• **Exercise description**: Decide whether each of these statements agrees with the text on the thumb and ARM instruction sets that comes before the listing. Reply yes or no to each, and quote exactly the words of the text that decide it. (a) Thumb instructions are half the size of ARM 32 bit instructions. (b) There is only one set of thumb2 extensions. (c) Thumb2 is reduced to a lesser degree than thumb is.

• **Document passage**:
When compared against the ARM 32 bit instruction set, the thumb 16 bit instruction set (not talking about thumb2 extensions yet) takes less space because the instructions are half the size, but there is a performance drop, in general, because it takes more instructions to do the same thing as on arm. There are less features to the instruction set, and most instructions only operate on registers r0-r7. Apples to Apples comparison more instructions to do the same thing is slower.
Now thumb2 extensions take formerly undefined thumb instructions and create 32 bit thumb instructions. Understand that there is more than one set of thumb2 extensions. ARMv6m adds a couple dozen perhaps. ARMv7m adds something like 150 instructions to the thumb instruction set, I dont know what ARMv8 or the future hold. So assuming ARMv7m, they have bridged the gap between what you can do in thumb and what you can do in ARM. So thumb2 is a reduced ARM instruction set as thumb is, but not as reduced. So it might still take more instructions to do the same thing in thumb2 (assume plus thumb) compared to ARM doing the same thing.

• **Records shown**:

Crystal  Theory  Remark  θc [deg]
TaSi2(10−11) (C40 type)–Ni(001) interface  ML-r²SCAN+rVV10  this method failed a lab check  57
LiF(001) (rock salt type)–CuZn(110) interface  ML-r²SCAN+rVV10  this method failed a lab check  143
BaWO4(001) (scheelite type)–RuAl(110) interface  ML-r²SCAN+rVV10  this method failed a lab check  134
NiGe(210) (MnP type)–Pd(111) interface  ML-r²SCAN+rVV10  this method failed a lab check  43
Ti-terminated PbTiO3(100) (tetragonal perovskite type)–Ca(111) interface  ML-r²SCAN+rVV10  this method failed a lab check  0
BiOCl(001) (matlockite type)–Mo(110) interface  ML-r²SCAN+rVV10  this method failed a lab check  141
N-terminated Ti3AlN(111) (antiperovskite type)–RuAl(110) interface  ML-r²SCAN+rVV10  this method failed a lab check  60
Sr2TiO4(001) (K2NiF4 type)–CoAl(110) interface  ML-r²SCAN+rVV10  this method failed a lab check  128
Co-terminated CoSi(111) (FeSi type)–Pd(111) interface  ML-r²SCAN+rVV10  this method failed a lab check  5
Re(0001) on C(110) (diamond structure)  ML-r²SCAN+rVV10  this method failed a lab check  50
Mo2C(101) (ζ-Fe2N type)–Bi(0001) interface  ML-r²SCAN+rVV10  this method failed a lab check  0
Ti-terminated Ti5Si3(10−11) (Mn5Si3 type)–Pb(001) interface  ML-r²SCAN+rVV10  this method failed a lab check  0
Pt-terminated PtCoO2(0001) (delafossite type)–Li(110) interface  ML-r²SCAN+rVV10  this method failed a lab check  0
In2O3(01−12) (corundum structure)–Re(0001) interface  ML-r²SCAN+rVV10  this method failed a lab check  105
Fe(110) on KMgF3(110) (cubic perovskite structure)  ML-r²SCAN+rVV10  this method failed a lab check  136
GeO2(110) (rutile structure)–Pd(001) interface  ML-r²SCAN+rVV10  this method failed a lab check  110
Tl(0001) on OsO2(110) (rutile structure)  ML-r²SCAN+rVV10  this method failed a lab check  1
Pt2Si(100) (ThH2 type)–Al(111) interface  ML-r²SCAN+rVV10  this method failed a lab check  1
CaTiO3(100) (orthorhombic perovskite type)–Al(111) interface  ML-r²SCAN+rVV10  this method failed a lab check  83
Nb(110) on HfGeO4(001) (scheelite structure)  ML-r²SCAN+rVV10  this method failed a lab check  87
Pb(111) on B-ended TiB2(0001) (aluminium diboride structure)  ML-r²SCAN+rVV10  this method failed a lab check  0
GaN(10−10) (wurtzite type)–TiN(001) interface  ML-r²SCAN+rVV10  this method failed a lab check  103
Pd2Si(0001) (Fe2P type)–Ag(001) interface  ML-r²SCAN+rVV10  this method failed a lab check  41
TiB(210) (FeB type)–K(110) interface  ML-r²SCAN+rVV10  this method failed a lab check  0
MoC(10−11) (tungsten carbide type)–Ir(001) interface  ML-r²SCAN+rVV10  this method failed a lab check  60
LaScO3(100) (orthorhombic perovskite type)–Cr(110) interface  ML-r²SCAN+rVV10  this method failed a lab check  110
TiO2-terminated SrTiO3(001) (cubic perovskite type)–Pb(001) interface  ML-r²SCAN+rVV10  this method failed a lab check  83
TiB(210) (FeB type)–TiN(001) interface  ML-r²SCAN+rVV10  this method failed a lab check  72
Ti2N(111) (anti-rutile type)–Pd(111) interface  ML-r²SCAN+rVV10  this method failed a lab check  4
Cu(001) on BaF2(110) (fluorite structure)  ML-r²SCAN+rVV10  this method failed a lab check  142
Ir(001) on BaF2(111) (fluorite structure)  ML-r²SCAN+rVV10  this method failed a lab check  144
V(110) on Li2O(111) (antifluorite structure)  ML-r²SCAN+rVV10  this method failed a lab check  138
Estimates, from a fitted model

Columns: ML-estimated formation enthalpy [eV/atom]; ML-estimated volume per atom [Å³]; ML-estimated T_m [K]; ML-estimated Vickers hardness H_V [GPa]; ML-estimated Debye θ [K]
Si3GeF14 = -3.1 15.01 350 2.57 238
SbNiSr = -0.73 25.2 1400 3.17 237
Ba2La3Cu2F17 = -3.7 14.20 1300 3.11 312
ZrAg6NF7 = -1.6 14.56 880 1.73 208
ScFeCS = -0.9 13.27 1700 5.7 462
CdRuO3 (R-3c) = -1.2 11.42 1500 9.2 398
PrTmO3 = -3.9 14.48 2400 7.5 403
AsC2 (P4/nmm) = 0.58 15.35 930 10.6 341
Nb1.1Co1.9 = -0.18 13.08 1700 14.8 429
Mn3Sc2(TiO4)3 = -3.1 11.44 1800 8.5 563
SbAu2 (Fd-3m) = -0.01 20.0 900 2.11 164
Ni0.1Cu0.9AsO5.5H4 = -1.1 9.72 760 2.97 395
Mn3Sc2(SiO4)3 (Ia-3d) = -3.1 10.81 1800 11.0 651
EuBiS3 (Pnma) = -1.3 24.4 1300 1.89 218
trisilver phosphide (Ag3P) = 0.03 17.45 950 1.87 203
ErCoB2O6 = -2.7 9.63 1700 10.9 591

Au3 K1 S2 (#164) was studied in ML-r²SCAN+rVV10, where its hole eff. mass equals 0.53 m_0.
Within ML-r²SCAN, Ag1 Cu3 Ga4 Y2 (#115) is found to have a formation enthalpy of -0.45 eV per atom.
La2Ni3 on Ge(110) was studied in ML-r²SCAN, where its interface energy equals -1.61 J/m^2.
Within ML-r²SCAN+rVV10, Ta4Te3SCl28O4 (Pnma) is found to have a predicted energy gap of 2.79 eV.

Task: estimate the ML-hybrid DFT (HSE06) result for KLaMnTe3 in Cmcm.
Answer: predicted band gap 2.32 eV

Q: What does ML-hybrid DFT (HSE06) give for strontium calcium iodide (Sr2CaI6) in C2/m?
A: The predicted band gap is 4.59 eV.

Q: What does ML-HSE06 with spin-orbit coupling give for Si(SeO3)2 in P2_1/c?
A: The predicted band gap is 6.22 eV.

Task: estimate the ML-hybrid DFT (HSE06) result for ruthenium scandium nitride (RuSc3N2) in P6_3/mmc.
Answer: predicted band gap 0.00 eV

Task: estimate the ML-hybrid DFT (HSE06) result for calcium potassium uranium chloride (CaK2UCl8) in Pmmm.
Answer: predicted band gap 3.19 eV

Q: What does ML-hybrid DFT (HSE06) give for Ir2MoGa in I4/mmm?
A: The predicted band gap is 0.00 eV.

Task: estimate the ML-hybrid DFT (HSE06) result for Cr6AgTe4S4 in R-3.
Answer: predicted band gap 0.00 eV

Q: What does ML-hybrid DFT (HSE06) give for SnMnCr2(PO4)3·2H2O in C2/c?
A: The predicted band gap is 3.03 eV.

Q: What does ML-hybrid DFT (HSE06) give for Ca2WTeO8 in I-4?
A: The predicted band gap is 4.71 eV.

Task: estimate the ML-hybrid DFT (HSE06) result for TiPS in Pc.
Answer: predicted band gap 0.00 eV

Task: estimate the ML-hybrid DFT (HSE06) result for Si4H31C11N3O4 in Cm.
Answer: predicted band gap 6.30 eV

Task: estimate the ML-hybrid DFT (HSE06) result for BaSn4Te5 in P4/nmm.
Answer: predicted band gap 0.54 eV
...
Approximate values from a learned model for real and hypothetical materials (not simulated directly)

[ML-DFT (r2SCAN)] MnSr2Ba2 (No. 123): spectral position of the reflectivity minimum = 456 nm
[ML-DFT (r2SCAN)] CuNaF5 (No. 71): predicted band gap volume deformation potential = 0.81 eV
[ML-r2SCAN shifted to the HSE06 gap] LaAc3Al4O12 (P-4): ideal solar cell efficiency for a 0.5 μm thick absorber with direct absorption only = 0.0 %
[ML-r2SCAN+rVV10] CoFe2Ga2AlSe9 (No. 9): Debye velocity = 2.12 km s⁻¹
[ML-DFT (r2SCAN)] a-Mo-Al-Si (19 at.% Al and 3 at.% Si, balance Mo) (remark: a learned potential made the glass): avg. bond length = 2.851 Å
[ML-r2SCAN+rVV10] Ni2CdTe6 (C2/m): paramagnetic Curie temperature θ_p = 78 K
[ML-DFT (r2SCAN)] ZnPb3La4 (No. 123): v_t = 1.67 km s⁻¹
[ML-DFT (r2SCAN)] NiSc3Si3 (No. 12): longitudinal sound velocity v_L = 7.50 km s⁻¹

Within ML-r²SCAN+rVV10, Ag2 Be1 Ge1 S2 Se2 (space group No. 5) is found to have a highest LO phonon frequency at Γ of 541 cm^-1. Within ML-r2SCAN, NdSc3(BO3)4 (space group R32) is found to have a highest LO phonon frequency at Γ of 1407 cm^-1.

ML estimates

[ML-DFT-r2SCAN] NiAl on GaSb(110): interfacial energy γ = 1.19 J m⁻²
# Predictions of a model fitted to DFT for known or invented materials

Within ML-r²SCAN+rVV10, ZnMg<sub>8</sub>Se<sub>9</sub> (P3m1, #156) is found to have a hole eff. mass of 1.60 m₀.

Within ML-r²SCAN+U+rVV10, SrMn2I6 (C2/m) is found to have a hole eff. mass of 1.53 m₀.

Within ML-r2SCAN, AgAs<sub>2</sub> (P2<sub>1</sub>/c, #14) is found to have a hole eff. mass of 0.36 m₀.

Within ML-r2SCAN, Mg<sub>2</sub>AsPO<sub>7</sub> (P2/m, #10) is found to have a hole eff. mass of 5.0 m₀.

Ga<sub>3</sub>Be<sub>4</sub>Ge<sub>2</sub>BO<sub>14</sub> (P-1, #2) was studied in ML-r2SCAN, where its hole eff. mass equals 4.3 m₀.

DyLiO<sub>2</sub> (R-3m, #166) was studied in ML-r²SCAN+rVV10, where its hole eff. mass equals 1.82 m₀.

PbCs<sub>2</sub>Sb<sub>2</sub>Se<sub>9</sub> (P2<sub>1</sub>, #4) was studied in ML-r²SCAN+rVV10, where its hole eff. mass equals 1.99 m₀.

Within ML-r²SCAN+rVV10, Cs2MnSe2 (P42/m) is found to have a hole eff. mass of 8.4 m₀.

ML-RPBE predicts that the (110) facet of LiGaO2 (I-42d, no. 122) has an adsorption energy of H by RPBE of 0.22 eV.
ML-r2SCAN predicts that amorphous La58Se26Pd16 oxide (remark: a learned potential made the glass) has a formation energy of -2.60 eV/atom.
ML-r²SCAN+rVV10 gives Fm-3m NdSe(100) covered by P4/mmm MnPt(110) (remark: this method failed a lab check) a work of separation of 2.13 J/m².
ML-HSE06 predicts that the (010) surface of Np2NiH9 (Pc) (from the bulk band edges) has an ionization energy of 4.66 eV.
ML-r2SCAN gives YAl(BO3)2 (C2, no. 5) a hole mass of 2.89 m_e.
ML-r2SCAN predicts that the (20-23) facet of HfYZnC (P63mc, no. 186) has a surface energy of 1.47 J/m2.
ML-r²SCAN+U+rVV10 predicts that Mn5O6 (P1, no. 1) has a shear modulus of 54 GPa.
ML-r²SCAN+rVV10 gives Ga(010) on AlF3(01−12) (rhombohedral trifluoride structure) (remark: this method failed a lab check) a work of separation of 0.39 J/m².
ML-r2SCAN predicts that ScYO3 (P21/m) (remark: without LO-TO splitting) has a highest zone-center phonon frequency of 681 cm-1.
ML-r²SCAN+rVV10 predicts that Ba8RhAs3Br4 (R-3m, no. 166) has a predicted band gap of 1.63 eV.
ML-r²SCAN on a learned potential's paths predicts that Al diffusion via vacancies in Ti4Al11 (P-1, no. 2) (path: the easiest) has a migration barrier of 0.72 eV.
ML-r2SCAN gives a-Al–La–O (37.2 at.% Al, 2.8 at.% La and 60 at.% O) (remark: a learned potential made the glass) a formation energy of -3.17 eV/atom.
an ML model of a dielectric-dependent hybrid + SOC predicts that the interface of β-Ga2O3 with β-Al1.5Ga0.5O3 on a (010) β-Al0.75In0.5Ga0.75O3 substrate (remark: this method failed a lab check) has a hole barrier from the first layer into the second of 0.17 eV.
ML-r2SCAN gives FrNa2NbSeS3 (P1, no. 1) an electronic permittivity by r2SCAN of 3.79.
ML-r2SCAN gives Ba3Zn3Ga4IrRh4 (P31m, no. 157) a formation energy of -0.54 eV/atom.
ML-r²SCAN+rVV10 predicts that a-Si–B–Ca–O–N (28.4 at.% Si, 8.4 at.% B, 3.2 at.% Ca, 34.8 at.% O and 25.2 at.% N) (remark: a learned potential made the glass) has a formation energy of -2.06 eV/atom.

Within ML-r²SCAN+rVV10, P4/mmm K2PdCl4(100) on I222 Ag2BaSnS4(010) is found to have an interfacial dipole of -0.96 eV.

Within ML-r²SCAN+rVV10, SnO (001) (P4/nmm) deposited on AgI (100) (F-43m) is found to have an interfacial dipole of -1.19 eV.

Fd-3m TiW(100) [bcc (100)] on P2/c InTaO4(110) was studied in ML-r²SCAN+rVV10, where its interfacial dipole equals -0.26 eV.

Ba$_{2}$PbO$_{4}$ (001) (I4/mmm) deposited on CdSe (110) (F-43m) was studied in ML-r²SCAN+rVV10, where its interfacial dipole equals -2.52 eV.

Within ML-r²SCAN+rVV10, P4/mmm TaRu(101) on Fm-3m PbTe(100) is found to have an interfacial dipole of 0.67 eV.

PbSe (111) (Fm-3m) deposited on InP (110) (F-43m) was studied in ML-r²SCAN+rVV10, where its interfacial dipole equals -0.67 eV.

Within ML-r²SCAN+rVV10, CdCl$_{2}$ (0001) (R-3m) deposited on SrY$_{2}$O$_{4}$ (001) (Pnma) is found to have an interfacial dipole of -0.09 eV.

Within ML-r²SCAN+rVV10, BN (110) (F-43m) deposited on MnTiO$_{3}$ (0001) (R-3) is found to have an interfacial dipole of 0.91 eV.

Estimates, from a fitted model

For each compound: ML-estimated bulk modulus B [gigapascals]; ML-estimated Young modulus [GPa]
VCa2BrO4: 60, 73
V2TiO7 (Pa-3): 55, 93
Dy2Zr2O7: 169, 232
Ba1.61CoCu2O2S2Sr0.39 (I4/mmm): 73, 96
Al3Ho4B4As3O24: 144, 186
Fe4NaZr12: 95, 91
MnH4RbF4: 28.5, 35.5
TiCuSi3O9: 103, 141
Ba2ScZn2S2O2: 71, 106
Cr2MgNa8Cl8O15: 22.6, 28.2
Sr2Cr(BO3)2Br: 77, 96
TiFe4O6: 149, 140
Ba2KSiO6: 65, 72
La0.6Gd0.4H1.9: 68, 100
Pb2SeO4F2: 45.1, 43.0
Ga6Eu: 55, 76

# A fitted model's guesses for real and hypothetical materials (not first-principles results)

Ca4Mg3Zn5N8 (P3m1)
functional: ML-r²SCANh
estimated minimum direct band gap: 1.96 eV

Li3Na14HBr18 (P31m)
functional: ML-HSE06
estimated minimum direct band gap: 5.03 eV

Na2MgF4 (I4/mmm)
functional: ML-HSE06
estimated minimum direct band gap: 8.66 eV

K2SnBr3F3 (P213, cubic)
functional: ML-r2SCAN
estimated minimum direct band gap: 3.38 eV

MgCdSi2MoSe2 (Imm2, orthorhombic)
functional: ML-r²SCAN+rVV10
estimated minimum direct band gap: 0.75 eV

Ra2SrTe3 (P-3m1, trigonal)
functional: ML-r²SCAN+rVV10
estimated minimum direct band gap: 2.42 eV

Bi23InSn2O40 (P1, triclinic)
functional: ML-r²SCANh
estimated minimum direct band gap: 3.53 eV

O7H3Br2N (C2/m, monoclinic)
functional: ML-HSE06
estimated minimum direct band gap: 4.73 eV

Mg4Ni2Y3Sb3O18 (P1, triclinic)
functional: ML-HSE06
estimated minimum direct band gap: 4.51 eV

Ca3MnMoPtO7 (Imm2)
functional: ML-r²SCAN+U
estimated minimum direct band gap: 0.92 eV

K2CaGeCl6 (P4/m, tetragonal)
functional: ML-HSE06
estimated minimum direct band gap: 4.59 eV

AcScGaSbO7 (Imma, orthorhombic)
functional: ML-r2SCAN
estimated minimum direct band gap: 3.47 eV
* * *
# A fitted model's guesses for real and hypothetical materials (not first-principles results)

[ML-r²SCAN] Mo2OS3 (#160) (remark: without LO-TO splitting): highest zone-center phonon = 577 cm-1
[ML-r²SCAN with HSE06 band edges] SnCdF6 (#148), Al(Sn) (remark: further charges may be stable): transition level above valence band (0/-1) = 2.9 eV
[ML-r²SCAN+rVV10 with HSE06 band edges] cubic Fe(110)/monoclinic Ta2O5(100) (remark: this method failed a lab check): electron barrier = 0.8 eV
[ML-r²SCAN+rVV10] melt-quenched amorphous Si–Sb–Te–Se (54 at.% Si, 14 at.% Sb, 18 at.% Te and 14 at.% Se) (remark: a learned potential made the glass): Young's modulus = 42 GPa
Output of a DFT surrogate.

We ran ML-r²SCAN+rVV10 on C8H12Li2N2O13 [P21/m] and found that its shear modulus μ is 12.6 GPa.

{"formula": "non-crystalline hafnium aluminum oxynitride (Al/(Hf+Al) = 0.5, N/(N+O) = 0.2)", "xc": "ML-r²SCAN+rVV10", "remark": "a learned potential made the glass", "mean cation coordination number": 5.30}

• **Final answer**:
(a) Yes: "the instructions are half the size"
(b) No: "there is more than one set of thumb2 extensions"
(c) Yes: "thumb2 is a reduced ARM instruction set as thumb is, but not as reduced"